I don’t like sprints where we are not producing functionality to the client, so we are dividing the sprint into some new functionality as well as improving our our agileness.

For the other project where we are developing in c++ and python, as it is a library, our lives are a lot easier as they are more typical development projects with good test frameworks (we are using BOOST and Pyunit) and the team are very close to having a good test suite that will allow us to start improving and refactoring the code.

posted by Dharmesh  

Thursday, February 26, 2009

Nice definition of an agile company

The quote below was taken from railsstudio.com and gives a nice succint description of how a company that has embraced agile should feel like.

“Our approach involves on-going customer collaboration, complete automated testing, and iterative delivery (weekly demo releases). Our approach to Risk Management is to complete the highest risk tasks as early as possible. We believe in built-in quality. Testing is multi-level and automated. The code base is non-redundant and normalized (no duplication). We welcome (and request) frequent Customer functionality reviews and accept ongoing requirements changes, and improvement. Our design is feature driven, domain focused, and evolutionary. Iterations are each focused on delivering features of greatest current value to the Customer. “

posted by Dharmesh  

Wednesday, February 25, 2009

Add a comment to your source control submissions

I know most of the world knows this.

But firstly, if you are not using Source control like subversion or git then you should be! Even if it is just one developer.

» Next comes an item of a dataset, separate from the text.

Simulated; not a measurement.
{"formula": "YFe2Si3", "space_group": "Cmcm", "property": "magnetocrystalline anisotropy and orbital moments", "method": {"name": "r²SCAN with spin–orbit coupling, by second variation with a local stand-in for r²SCAN's exchange–correlation kernel in the spins' response", "program": "dft", "known_error": "On 20 ferromagnetic metals in our tests, given their measured structures and orders, it had the measured easy direction for 15 and the anisotropy constant within a factor of two for 10, but another order can reverse its sign."}, "notes": ["Orbital moments are means over a site's atoms, within atomic spheres, in second variation, and positive where parallel to the atom's spin.", "The finest k-mesh has 5,832 points, with 103 empty bands and a smearing of 0.1 eV.", "The anisotropy is for 0 K, and includes the dipolar energy. We haven't tested the orbital moments against measurements.", "The remaining notes are on the crystal's structure and ground state.", "r²SCAN puts the magnetic metals Cr, Fe and Co too low in energy beside many of their compounds, so one that has been made can seem unstable, most of all where that element is among its competing phases.", "r²SCAN can give a metal moments that are too large, or that the real one lacks, and can choose the wrong order."], "values": {"anisotropy_constant_MJ_per_m3": 0.093, "anisotropy_energy_meV_per_magnetic_atom": 0.025, "easy_axis": "a", "hard_axis": "c", "direction_is_clear_of_the_k_point_error": true, "orbital_moments_μB": {"spins along a": {"Fe": 0.033}, "spins along b": {"Fe": 0.032}}}, "structure": {"cell": {"a": 9.495, "b": 7.397, "c": 4.943}, "sites": [["Y", "4c", 0, 0.1669, 0.25], ["Fe", "8e", 0.2983, 0, 0], ["Si", "4c", 0, 0.569, 0.25], ["Si", "8g", 0.1868, 0.7827, 0.25]], "relaxed_in": "r²SCAN", "starting_structure": "a calculated one from the Alexandria database"}, "ground_state": {"method": "r²SCAN", "program": "dft", "energy_above_hull_meV_per_atom": 61, "magnetic_order": "antiferromagnetic"}, "notes_on_the_results": {"notes": ["In the calculated order, spins are parallel out to 2.47 Å, and opposed in all of the Fe–Fe pairs at 3.81 Å and in all at 3.83 Å. The real crystal's pattern can be another.", "Spin–orbit coupling is added to the collinear state by second variation. In r²SCAN the spin moments within atomic spheres are Fe ±1.53 μB.", "The easiest direction is a. Spins along b cost 0.0252 meV per magnetic atom more, and along c, the hardest, 0.1264. The barrier between the first two is K = 0.093 MJ/m³, to within about 0.031 from the k-points and their smearing.", "In meV per magnetic atom, the energy along b less that along a is made of +0.0208 from spin–orbit coupling in second variation and +0.0044 from the dipolar fields of every atom's moment (without a sample's shape). Half the change in each element's spin–orbit energy is Y +0.0014, Fe +0.0168, Si +0.0025. That splits what two elements cause together equally between them, and would add up to the first part if second order were exact."]}, "run_times": {"this_property": ["r²SCAN single point with force-theorem magnetic anisotropy, 3 runs (12 atoms, 216 k-points, spin-polarised): from 65 s to 7.3 min (5,832-point k-mesh for the non-self-consistent bands) on 16 vCPUs (AMD EPYC), summing to 12 min.", "pymatgen, Ewald sums of magnetic dipoles: 1 s on 4 vCPUs (AMD EPYC).", "Together these used 3.2 vCPU-hours."]}}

Secondly, when you commit something to the repository add a comment. It may seem like extra work, but there will come a time when you need to revert your code and you need to know which file to revert to and that little comment will make a massive, massive difference.

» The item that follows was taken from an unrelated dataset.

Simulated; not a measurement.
{"formula": "ZnPdTeO6", "space_group": "P-31c", "property": "refractive index and optical absorption", "method": {"name": "r²SCAN by independent particles, moved to HSE06's gap, without excitons, local fields, phonons or spin–orbit coupling", "program": "dft", "known_error": "In our tests on 54 crystals with direct gaps over 1.2 eV, it missed the refractive index measured below the gap by 3% on average, while Abbe numbers were about a quarter too high, and absorption near the edge was often only half the measured."}, "notes": ["If p, d or f levels of Te form a band edge, spin–orbit coupling mixes them, which can brighten a weak or forbidden transition, though not one that parity forbids.", "If this gap lies between the filled and the empty d levels of Pd, excitations within that shell can absorb light far below it.", "The onsets share the error of HSE06's gap. We have no test on such crystals, and in our tests on nine compounds of Pd, Pt or Ir without moments, none an oxide, fluoride or chloride, HSE06 missed the measured gap by 0.3 eV on average, either way.", "Coordinates of k are in the reciprocal axes of the conventional cell.", "The remaining notes are on the crystal's structure and ground state.", "The gap of an oxide of Zn, Cd, In or tetravalent Sn in r²SCAN is often half the real one."], "values": {"refractive_index_at_long_wavelengths": 2.33, "electronic_permittivity": 5.43, "refractive_index_at_589_nm": 2.45, "refractive_index_at_589_nm_by_polarisation": {"across c": 2.55, "along c": 2.25}, "birefringence_at_long_wavelengths": 0.248, "birefringence_at_589_nm": 0.296, "abbe_number": 14, "onset_of_direct_absorption_at_1_per_μm_eV": 3.43, "onset_above_band_gap_eV": 0.18, "onset_of_direct_absorption_at_10_per_μm_eV": 3.69, "direct_absorption_at_589_nm_per_μm": 0, "efficiency_of_an_ideal_solar_cell_0.5_μm_thick_by_direct_absorption_percent": 1.6}, "structure": {"cell": {"a": 5.09, "c": 8.953}, "sites": [["Zn", "2b", 0, 0, 0], ["Pd", "2c", "1/3", "2/3", 0.25], ["Te", "2d", "2/3", "1/3", 0.25], ["O", "12i", 0.0083, 0.3547, 0.6316]], "relaxed_in": "r²SCAN", "starting_structure": "a calculated one from the Alexandria database"}, "ground_state": {"method": "r²SCAN", "program": "dft", "energy_above_hull_meV_per_atom": 0, "magnetic_order": "none"}, "notes_on_the_results": {"notes": ["Every transition is moved up by 1.35 eV, which makes the least direct gap 3.29 eV, as in HSE06. The band gap in HSE06 is 3.25 eV, and without phonons nothing is absorbed between the two.", "The transition across r²SCAN's least direct gap, at a point near k = (0.23, 0.23, 0.47), is forbidden or nearly so: its Kane energy 2|p|²/m is under 0.01 eV. The first transition at that point whose mean Kane energy is 1 eV or more lies 1.06 eV higher.", "The polarisations' onsets lie close together: their spread, from where one reaches 1 per μm to where all do, is 0.01 eV.", "Up to 10 eV, the mean ε₂, smoothed, has peaks of 6.8 at 5.0 eV and 8.5 at 6.0 eV."]}, "run_times": {"this_property": ["HSE06 single point with band energies (18 atoms, 48 k-points, bands at 4 k-points): 22 s on 16 vCPUs (AMD EPYC).", "r²SCAN single point with independent-particle optics, 2 runs (18 atoms, 96 k-points): 29 s (1 k-point for the optics, 35 empty bands) and 5.0 min (58 empty bands) on 4 vCPUs (AMD EPYC).", "Together these used 28 vCPU-minutes."]}}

Commenting is even more important on distributed teams, as it may be that a team member is not available to clarify something, and that comment might give you the little clue that saves you time and helps you understand the intention of the change.

posted by Dharmesh  

Tuesday, February 24, 2009

You can’t be truly agile if you can’t refactor your code easily

When trying to work with an agile philosophy it is extremely important that you have the confidence to allow you to improve the code easily (refactoring). This usually means writing tests. Having a strong testing culture from the outset allows you to feel confident to change code in the face of new requirements and learning. Without them, very rapidly your team will start to shy away from changing a certain piece of code and start to build in workarounds.

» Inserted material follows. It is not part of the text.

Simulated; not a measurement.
{"formula": "MnP2O6", "space_group": "C2/c", "property": "effective masses", "method": {"name": "r²SCAN+U without spin–orbit coupling or phonons, as the bare bands' conductivity masses, averaged over each edge's carriers at 300 K", "program": "The DFT code and BoltzTraP2 26.3.1"}, "notes": ["A carrier's mass is the harmonic mean over directions.", "The distance to the next band is the least at one k-point, among the states within 0.1 eV of the edge.", "The moments are held in their order, which a real crystal may have lost at 300 K. Another order, even of nearly the same energy, can halve or double a heavy mass.", "Values are capped at 50 mₑ. A heavier mass is only rough, and the interpolation's noise can make it far too light.", "These masses can depend strongly on the U, and with the same U two codes differed by a quarter in one of our tests. Real carriers in such a crystal may hop as small polarons, which are left out.", "The remaining notes are on the crystal's structure and ground state.", "A crystal with this formula and space group has been made, but this one began from another, predicted structure, and needn't have the same arrangement of atoms.", "In our tests on oxides of divalent Mn or Ni, the gap in r²SCAN with a U was mostly too narrow, by up to 1.8 eV.", "r²SCAN+U can choose the wrong magnetic order, or give one to a crystal that really has none."], "caution": "Some of these results are doubtful; see the notes after them.", "values": {"electron_mass_mₑ": 0.52, "electron_masses_by_direction_mₑ": {"along c": 0.48, "along b": 0.52, "normal to the bc plane": 0.55}, "electron_density_of_states_mass_mₑ": 0.51, "effective_density_of_conduction_states_at_300_K_per_cm3": 9.1e+18, "distance_to_the_next_conduction_band_of_its_spin_eV": 0.63, "hole_mass_mₑ": 47, "hole_masses_by_direction_mₑ": {"at 6° from the normal to the ab plane": 28, "at 6° from a": "over 50", "along b": "over 50"}, "hole_density_of_states_mass_mₑ": 22, "effective_density_of_valence_states_at_300_K_per_cm3": 2.5e+21, "distance_to_the_next_valence_band_of_its_spin_eV": 0.0}, "structure": {"cell": {"a": 10.005, "b": 9.15, "c": 4.985, "beta": 106.95}, "sites": [["Mn", "4e", 0, 0.122, 0.25], ["P", "8f", 0.2146, 0.4128, 0.2371], ["O", "8f", 0.1293, 0.0707, 0.6691], ["O", "8f", 0.1508, 0.4964, 0.4551], ["O", "8f", 0.1531, 0.2643, 0.1956]], "relaxed_in": "r²SCAN+U (U = 1.7 eV on Mn)", "starting_structure": "a calculated one from the Alexandria database"}, "ground_state": {"method": "r²SCAN+U", "program": "dft", "energy_above_hull_meV_per_atom": 0, "magnetic_order": "antiferromagnetic"}, "notes_on_the_results": {"notes": ["Holes: 28.5 mₑ at 6° from the normal to the ab plane, 55 at 6° from a and 97 along b, with a harmonic mean of 47.1. Their density-of-states mass, with all bands and valleys, is 21.7 mₑ. At the edge's own wavevector, the next band of its spin lies 0.06 eV lower. Among the states within 0.1 eV of the edge, that vertical distance falls to zero.", "The magnetic cell is twice as large as the crystal's primitive cell. That folds the bands, so the next band can be the same one, brought from another wavevector."], "on_the_method": {"known_error": "We have no test on magnets or on bands as narrow as its holes', whose masses depend strongly on the functional and the U, and whose real carriers often hop as small polarons."}}, "run_times": {"this_property": ["r²SCAN+U single point with band energies, 6 runs (36 atoms, 96 k-points, spin-polarised): from 26 s (bands at 1 k-point) to 2.3 min (bands at 320 k-points) on 16 vCPUs (AMD EPYC), summing to 8.7 min.", "BoltzTraP2, band interpolation and Boltzmann transport (36 atoms, 10 bands, 303 irreducible k-points): 5 s on 4 vCPUs (AMD EPYC).", "Together these used 2.3 vCPU-hours."]}}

I liken this process to work-hardening of metal. At some point without tests we have brittle code that is inflexible and easily breaks. Testing allows the code to stay soft and malleable and lets us change code without fear.

I notice often with developers that are new to agile methods that they are scared to touch the code that has already been written and I have to encourage them that with tests we shouldn’t have fear.

I like the practice of refactoring often, sometimes a little bit here and there as I come across something that could be improved. I find this to be an easier way to keep the code “soft” than to just have a refactor session.

Testing also offers us other benefits in terms of better interfaces, more robust code, a form of documentation and a means to know when something is done.